In a groundbreaking judgment released last week, Madam Justice Avril B. Inglis of the Alberta Court of Queen’s Bench recognized a new claim in law with respect to the public sharing of private information without consent. Justice Inglis’ decision in ES v Shillington has created a new tort in Alberta called “Public Disclosure of Private Facts”.

The parties in Shillington had previously been in a romantic relationship and the Plaintiff had on occasion shared intimate photos that were intended to be viewed only by the Defendant. Near the end of their relationship, the Plaintiff became aware the Defendant had posted the images of her online, without her knowledge or consent, where they became publicly accessible.

The images were shared online as early as 2006 and some were still viewable in 2021. The Plaintiff was identifiable in some of the images, and she was recognized in public on at least one occasion by someone who had viewed the photos online. Not surprisingly, this caused the Plaintiff significant stress, nervous shock, anxiety, humiliation, and long-term psychological and emotional suffering. As the Plaintiff also suffered physical and sexual abuse by the Defendant, she brought claims for battery, sexual assault, breach of confidence, intentional infliction of mental suffering, in addition to the newly proposed tort of Public Disclosure of Private Facts.

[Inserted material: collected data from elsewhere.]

We ran PBE on HfWO4 (space group I-4m2) and found that its atomic volume is 12.9 Å³/atom.

We ran r²SCAN on TaTiCN (space group P4/mmm) and found that its unit-cell parameter a is 3.082 Å and its c is 4.377 Å.

When a (100)-oriented slab of NaFeAs (about 14 Å thick (on the ordered crystal's own axes), with Pb for the outermost As) is calculated with PBE (remark: doubtful: the cells may be in different spin or electronic states, so their differences needn't come from the stated change), the electronic density of states near the Fermi level (within about 0.2 eV) is 0.714 states/eV per atom, the spin polarization near the Fermi level is 0.69 % and the max. atomic spin moment ms is 2.318 μ_B.

We ran PBE on a sheet of FeBr3 (space group R-3) (2 layers) and found that its net magnetic moment μ is 1.25 μB/atom.

We ran LDA on the Ge3C(10-10) surface (space group P63mc) (12.5 Å film) and found that its electronic density of states near the Fermi level (within about 0.2 eV) is 0.252 states/eV per atom.

When arsenic at the silicon position (AsSi) in SmMn2Si2 (space group I4/mmm) (1 in 10) is calculated with MACE-MPA-0 (machine-learned potential), the substitution energy E_sub is -0.14 eV.

We ran PBE on Hf2RuNi (space group P4/mmm) and found that its electronic density of states near the Fermi level (within about 0.2 eV) is 0.705 states/eV per atom and its average band velocity magnitude at EF is 4.148 10⁵ m/s.

We ran r²SCAN on chlorine at the carbon position (ClC) (site 1 of 2) in epsilon-W2C (1 in 9) and found that its electronic density of states near the Fermi level (within about 0.4 eV) is 0.518 states/eV per atom.

We ran rigid-ion Morse (force field) on ordered Sn0.25Ge0.75O2 (space group P2) and found that its ΔE_mix vs. Pbcn SnO2 and Pbcn GeO2 is 16.38 meV per atom.

When a neutral Te vacancy (6-fold site) in a sheet of Bi2Te3 (35-atom cell) is calculated with HSE06, the computed max. energy gap near EF is 0.739 eV and the computed energy gap between occupied and unoccupied states is 0.594 eV.

We ran r2SCAN+rVV10 on ScGe2SbTe5 (space group P3m1) and found that its computed max. energy gap near EF is 0.422 eV and its computed energy gap between occupied and unoccupied states is 0.422 eV.

When C40 TaSi2 (space group P6222) is calculated with PBEsol, the electronic density of states near the Fermi level (within about 0.2 eV) is 0.370 states/eV per atom.

When Cu3NbSe2S2 (space group Cmm2) is calculated with HSE06 (remark: doubtful: it includes the strain energy of another functional's geometry), the ΔE_mix vs. P-43m Cu3NbS4 and P-43m Cu3NbSe4 is -2.437 meV per atom.

When Sr3HfTa2O9 (space group Cmmm) is calculated with r²SCAN, the density is 7.838 g/cc, the average nearest-neighbor distance ⟨dNN⟩ is 2.189 Å, the unit-cell parameter a is 5.750 Å, the lattice constant b is 17.22 Å, the c is 4.053 Å and the average bond length from Ta to its 6 closest atoms is 2.020 Å.

We ran PBEsol on zirconium at the lanthanum position (ZrLa) (8-fold site) in La5Sb3 (space group P63/mcm) (1 in 20) and found that its electronic density of states near the Fermi level (within about 0.4 eV) is 0.911 states/eV per atom.

We ran LDA on ordered In0.5Ga0.5Te (space group P2/m) and found that its electronic density of states near the Fermi level (within about 0.4 eV) is 0.427 states/eV per atom.

When the Pb3C2Ge(11-20) surface (space group P3m1) (6.0 Å film) is calculated with PBE, the average nearest-neighbor distance ⟨dNN⟩ is 2.128 Å, the distance between the top and bottom atomic planes of the slab is 5.199 Å and the shortest interatomic distance is 1.274 Å.

When the neutral oxygen vacancy (VO) (next to 6 Mg) in Mg6CdFeO8 (space group P4/mmm) (32-atom cell) is calculated with PBE (remark: doubtful), the electronic density of states near the Fermi level (within about 0.4 eV) is 0.182 states/eV per atom and the spin polarization near the Fermi level is -94.97 %.

When the HfZr2N3(001) surface (space group I4/mmm) (20.6 Å film) is calculated with PBE, the electronic density of states near the Fermi level (within about 0.2 eV) is 0.346 states/eV per atom.

We ran PBE on Mg substituting for Li (site 2 of 2) in Li2TaNbO6 (space group R3) (1 in 8) (remark: doubtful: it includes the strain energy of another functional's geometry) and found that its substitution energy E_sub is 0.19 eV.

We ran GFN1-xTB (tight binding) on neutral interstitial sulfur (S_i) in 1T-TiS2 (under +1.5% of biaxial strain in the (0001) plane, 27-atom cell) (remark: doubtful: the average over energy may be far from the value at the Fermi level itself, and can even change the other way) and found that its electronic density of states near the Fermi level (within about 0.4 eV) is 0.611 states/eV per atom.

When a neutral O vacancy in LaNbO4 (space group I41/a) (24-atom cell, from the pure elements) is calculated with SCAN (remark: doubtful: it includes the strain energy of another functional's geometry), the energy of formation is 6.19 eV.

We ran MACE-MPA-0 (machine-learned potential) on the neutral titanium vacancy (VTi) in TiSi (space group Cmmm) (32-atom cell, Si-rich) and found that its energy of formation is 0.10 eV.

We ran PBEsol on the WC-type MoN(11-20) surface (space group P-6m2) (10.0 Å film) and found that its surface energy γ is 2.24 J/m2.

When P substituting for N in rock-salt InN (space group Fm-3m) (1 in 16) is calculated with PBEsol, the unit-cell parameter a is 4.700 Å, the mean dopant-site bond length (CN = 6) is 2.495 Å and the relative variation of the volume per atom is 3.889 %.

We ran PBE on the neutral potassium vacancy (VK) in KNaMg2As2 (space group P4mm) (24-atom cell) and found that its computed max. energy gap near EF is 1.105 eV and its computed energy gap between occupied and unoccupied states is 0.000 eV.

When Ta3SeS3 (space group Cm) is calculated with MACE-MPA-0 (machine-learned potential) (remark: doubtful: the cell and its end members may not have kept one structure), the ΔE_mix vs. C2/m Ta3S4 and C2/m Ta3Se4 is 1.177 meV per atom.

We ran MEAM (force field) on the Cu3Au-type Cu3Pt(111) surface (10.6 Å film) and found that its surface energy γ is 1.38 J/m2.

When a free-standing 2D crystal of ordered Bi2Te1.5S1.5 is calculated with PBE+D3(BJ) (remark: doubtful), the hole conductivity effective mass (directional harmonic mean) is 0.294 m₀.

We ran PBE on HfZrTi2N4 (space group Cmmm) and found that its electronic density of states near the Fermi level (within about 0.4 eV) is 0.428 states/eV per atom.

When InGa3Al2P6 (space group P3m1) is calculated with PBE, the compression modulus is 75 GPa.

When InGaSSe (space group R3m) is calculated with PBE+D3(BJ), the average electron effective mass is 0.12 m₀.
First-principles data

1. (101̄1)-oriented Ti₂V₂W₃ surface (R3̄m, rhombohedral), 3.7 Å film: HSE06 hybrid DFT (remark: doubtful: it includes the strain energy of another functional's geometry) surface energy σ 2.9 J m-2
2. (110)-oriented TiNiAg surface (I4mm, tetragonal), 13.4 Å film: DFT-LDA (remark: doubtful: it includes the strain energy of another functional's geometry) surface energy σ 1.9 J m-2
3. Al2CS (I-42d), (110) surface, 5.3 Å film: HISS (remark: doubtful: it includes the strain energy of another functional's geometry) surface energy σ 1.7 J m-2
4. (110)-oriented Zr₃Zn₄In₂ surface (C2/m, monoclinic), 7.9 Å film: mBEEF (remark: doubtful: it includes the strain energy of another functional's geometry) surface energy σ 1.6 J m-2
5. (100)-oriented LaAu₂Ag₂ surface (I4/mmm, tetragonal), 8.0 Å film: r2SCAN+SOC (remark: doubtful: it includes the strain energy of another functional's geometry) surface energy σ 1.1 J m-2
6. (010)-oriented Hf₂ZrRhAu₂Al₃ surface (Amm2, orthorhombic), 5.8 Å film: MACE-MPA-0 (machine-learned potential) surface energy σ 1.8 J m-2
7. (100)-oriented BaPd₂GeAs surface (I4/mmm, tetragonal), 8.8 Å film: PET-OMAD-S (machine-learned potential) surface energy σ 0.9 J m-2
8. (101)-oriented Ti₄SiBi₂ surface (I4/mcm, tetragonal), 4.4 Å film: r2SCAN meta-GGA surface energy σ 1.3 J m-2
9. (100)-oriented Ni₆SiS₂ surface (I4mm, tetragonal), 6.9 Å film: r2SCAN meta-GGA surface energy σ 1.3 J m-2
10. (112̄0)-oriented Co₇Ni₂ surface (P3̄1m, trigonal), 8.5 Å film: DFT (PBEsol) surface energy σ 2.9 J m-2
11. (001)-oriented Ti₂TaW₂Mo₄ surface (C2/m, monoclinic), 13.4 Å film: r2SCAN meta-GGA surface energy σ 2.7 J m-2
12. (110)-oriented MgAg₂Zn surface (Fm3̄m, cubic), 6.8 Å film: DFT (PBEsol) surface energy σ 1.0 J m-2
13. (100)-oriented perovskite calcium stannate surface, 5.7 Å film: HSE06 hybrid DFT surface energy σ 1.2 J m-2
14. (112̄0)-oriented KTiS₂ surface (R3m, rhombohedral), 7.1 Å film: r2SCAN meta-GGA surface energy σ 0.3 J m-2
15. (101)-oriented Hf₃FeRh₂ surface (P4/mmm, tetragonal), 11.9 Å film: HSE06 hybrid DFT (remark: doubtful: it includes the strain energy of another functional's geometry) surface energy σ 2.4 J m-2
16. (001)-oriented Li₃Ba₂NbN₄ surface (C2/c, monoclinic), 9.6 Å film: r2SCAN meta-GGA surface energy σ 0.9 J m-2
17. (112̄0)-oriented Ta₂Nb₂C₃ surface (R3̄m, rhombohedral), 7.8 Å film: PET-OMAD-S (machine-learned potential) surface energy σ 3.4 J m-2
18. NbSe4 (P4/mcc), (100) surface, 11.8 Å film: HSE06 hybrid DFT (remark: doubtful: it includes the strain energy of another functional's geometry) surface energy σ 0.1 J m-2
19. (100)-oriented CaNiGe surface (P4/nmm, tetragonal), 6.2 Å film: SCAN+rVV10 (remark: doubtful: it includes the strain energy of another functional's geometry) surface energy σ 1.1 J m-2
20. Al5P2Sb3 (Imm2), (100) surface, 6.2 Å film: r2SCAN meta-GGA surface energy σ 0.8 J m-2
21. (110)-oriented fluorite-type PtSn₂ surface, 4.6 Å film: r2SCAN+SOC surface energy σ 0.8 J m-2
22. RhCoCuAl3 (Amm2), (010) surface, 10.4 Å film: HSE06 hybrid DFT (remark: doubtful: it includes the strain energy of another functional's geometry) surface energy σ 1.6 J m-2
23. (101̄0)-oriented Ni₂Cu₇ surface (P3̄1m, trigonal), 7.5 Å film: PET-OMat-S (machine-learned potential) surface energy σ 1.9 J m-2
24. (110)-oriented tetragonal germanium phosphide surface (I4mm, tetragonal), 5.0 Å film: HISS (remark: doubtful: it includes the strain energy of another functional's geometry) surface energy σ 0.5 J m-2
25. (100)-oriented Si₇C surface (I4̄2m, tetragonal), 7.8 Å film: DFT (PBEsol) surface energy σ 1.7 J m-2
26. PtPd3Au2 (P4/mmm), (110) surface, 11.9 Å film: MACE-MPA-0 (machine-learned potential) surface energy σ 1.4 J m-2
27. Ca3STe2 (P-3m1), (11-20) surface, 4.3 Å film: SCAN+rVV10 (remark: doubtful: it includes the strain energy of another functional's geometry) surface energy σ 0.7 J m-2
28. MgHg2Zn2Te5 (I-4m2), (100) surface, 6.7 Å film: r2SCAN meta-GGA surface energy σ 0.3 J m-2
29. (110)-oriented Cs₂KIrH₆ surface (Fm3̄m, cubic), 6.2 Å film: DFT-LDA (remark: doubtful: it includes the strain energy of another functional's geometry) surface energy σ 0.4 J m-2
30. (001)-oriented Sc₅S₂ surface (C2/c, monoclinic), 12.4 Å film: r2SCAN meta-GGA surface energy σ 1.3 J m-2
31. (112̄0)-oriented MgBeZn₂Te₄ surface (P3m1, trigonal), 8.5 Å film: DFT (PBEsol) surface energy σ 0.3 J m-2
32. KF (Pm-3m), (110) surface, 6.7 Å film: LAK (remark: doubtful: it includes the strain energy of another functional's geometry) surface energy σ 0.4 J m-2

Justice Inglis held that each of the claims had been made out and ordered the Defendant to pay significant damages totaling over $300,000, taking into account the egregious breach of trust, number of images posted, the fact that the Plaintiff was identifiable in the images, and the significant and long-standing psychological impact the Defendant’s actions had on the Plaintiff. Justice Inglis also granted a permanent injunction requiring the Defendant to remove all images and prohibiting him from sharing any images of the Plaintiff in the future.

While the high damage award is noteworthy, Justice Inglis’ decision is novel for her recognition of the new tort of “Public Disclosure of Private Facts” and the award of damages on this basis.

For civil claims, plaintiffs are almost always required to prove liability on the basis of an existing type of claim (for example, negligence, battery, etc.). However, courts are permitted to recognize new torts in rare cases where “the facts cry out for a remedy”; in other words, if a new type of claim is required to address wrong-doing that is not sufficiently addressed by existing types of claims.

In the digital age, courts have recognized that the non-consensual sharing of private images over social media is one such area that is inadequately addressed by the traditional categories of tort law. The prior absence of any civil recourse for non-consensual sharing of private images was a pressing concern, especially given the serious nature of the wrongdoing which prompted Parliament to make this a criminal offence in 2015.

Accordingly, this type of claim had already been recognized in other provinces in Canada. In 2016, the Manitoba legislature passed the Intimate Image Protection Act, which created a new statutory tort. The Ontario Superior Court’s 2018 decision in Jane Doe recognized the novel claim of Public Disclosure of Private Facts in another case where the Defendant posted an intimate video of the Plaintiff on a pornography website without her consent. The Nova Scotia Supreme Court followed suit in 2021 with its decision in Racki v Racki, a case in which the Defendant had published a memoir detailing his wife’s addiction issues and suicide attempts.

Alberta has also enacted similar legislation: the Protecting Victims of Non-Consensual Distribution of Intimate Images Act. However, the Plaintiff in Shillington could not rely on this statute because the images were shared before the Act came into force in 2017 and it could not apply retroactively. Furthermore, the Act has a narrower scope; it protects only against the distribution of “intimate” images, as defined under the Act, as opposed to the wider ambit of “private facts” as considered in Racki, noted above.

With Justice Inglis’ decision in Shillington, the tort of Public Disclosure of Private Facts will now be available to plaintiffs in Alberta. To bring a successful claim, a plaintiff must prove each of the following:

  • the defendant publicized an aspect of the plaintiff’s private life;
  • the plaintiff did not consent to the publication;
  • the matter publicized or its publication would be highly offensive to a reasonable person in the position of the plaintiff; and,
  • the publication was not of legitimate concern to the public.

In determining whether something is “private”, a court will ask: “what would a reasonable person feel if they were placed in the same position as the claimant faced with the same publicity?” Intimate images will clearly fall into this category.

However, after Shillington, the newly-recognized tort of Public Disclosure of Private Facts can extend beyond the distribution of intimate images to cover a broader range of conduct. The test under the new tort refers to any private information that is disclosed without the person’s consent, would be highly offensive to a reasonable person in their shoes, and is not of legitimate concern to the public. This is a noteworthy decision as it potentially opens the door to civil liability being imposed for the non-consensual disclosure of a wide range of private or sensitive information.